As we approach our Civil War unit, I want my students to bring all of their knowledge about slavery to the forefront. They've learned about how this horrific practice has affected our country since early American History, and even today, by learning significant social studies lessons all year. Now slavery itself is the main focus. They will read text about slavery and using RI.5.2 summarize this text after determining the main ideas that are supported by key details.
All year they've read about this grim topic, engaged in class discussions, and watched video sections of "Roots" to give them a touchstone for learning. To begin this lesson I want the students to use their collective body of knowledge to compile a list of adjectives and/or phrases (Writing Adjectives and Phrases assignment) that come to mind when they think of slavery (Examples of Adjectives/Phrases).
The students read the section in the textbook entitled, "Resisting Slavery," independently. After they finish reading, they determine at least two main ideas from the text, and support this data with key details. This is summarized into two paragraphs under the focus question, "Why do you think enslaved people risked their lives to escape from slavery?" (Writing Main Ideas from Social Studies Text)

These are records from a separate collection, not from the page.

Formula & Functional & Remark & Log10 of an upper bound on the high-pressure rate constant in s⁻¹ (200 °C) & Log10 of an upper bound on the high-pressure rate constant in s⁻¹ (300 °C) & Log10 of an upper bound on the high-pressure rate constant in s⁻¹ (400 °C) \\
\hline
the gas-phase reaction AlMeCl2 → AlCl2 + Me & a collision-limit estimate on CCSD(T)//PBE0-D3(BJ) & not checked against measurements & -20.5 & -13.8 & -9.0 \\
gas-phase reaction [AlCl2(OMe)]2 → 2 AlCl2(OMe) & a collision-limit estimate on CCSD(T)//PBE0-D3(BJ) & not checked against measurements & -11.5 & -5.8 & -1.9 \\
gas-phase reaction HfCp2(OiPr)2 → HfCp2(OiPr) + OiPr & a collision-limit estimate on ωB97M(2)//PBE0-D3(BJ) & not checked against measurements & -27.3 & -19.0 & -13.1 \\
the gas-phase reaction Rh(MeCp)(CO)2 → Rh(MeCp)(CO) + CO & a collision-limit estimate on ωB97M-V//PBE0-D3(BJ) & not checked against measurements; a ground state's spin is unsure & -4.8 & -0.9 & 1.9 \\
the gas-phase reaction [CaH2]2 → 2 CaH2 & a collision-limit estimate on ωB97M-V//PBE0-D3(BJ) & not checked against measurements & -5.8 & -1.7 & 1.1 \\
gas-phase reaction Si(CH2tBu)Cl3 → SiCl3 + CH2tBu & a collision-limit estimate on PBE0-D3(BJ) & not checked against measurements & -19.5 & -12.5 & -7.6 \\
gas-phase reaction Hf(NMe2)(OiPr)3 → Hf(NMe2)(OiPr)2 + OiPr & a collision-limit estimate on CCSD(T)//PBE0-D3(BJ) & not checked against measurements & -36.4 & -26.5 & -19.6 \\
gas-phase reaction RuI4 → RuI3 + I & a collision-limit estimate on ωB97M-V//PBE0-D3(BJ) & not checked against measurements; unsure, as CCSD(T) disagrees & 3.0 & 5.7 & 7.6 \\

They write immediately, they write consistently, and they write thoughtfully (Writing...) This is clearly a topic that resonates and they have a lot of information to get down on their papers (and more writing...) As they write, I put the word, SLAVERY, on the Smart Board. Using the list of words created during the Warm Up, they take turns coming to the board to contribute to a class mural (More contributions...) I'm proud of their words, and though not surprised at their approach, feel overwhelmed with how somber they are as they add them to the mural.
I evaluate the writing using the Six Traits of Writing rubric. I concentrate on the traits of Voice, Ideas and Content, and Organization as the students express their thoughts, determine main ideas in the text, and support their findings in an organized manner.
This has been an emotional lesson, and the kids have written amazing heartfelt papers. The students are welcomed to share their papers with their classmates, and many want to. I'm pleased with how well they practice SL.5.4 Presenting an opinion clearly at an understandable pace as well as SL.5.3 as they take turns summarizing the points made by the speaker, and why their evidence supports it. Great listeners, too.
To complete the lesson, I ask the question, "Would you risk your life to escape?" Many hands go up. One girl adds, "I can't even imagine. I would risk my life because it would be better to die than live like those poor slaves did." Others nod in agreement.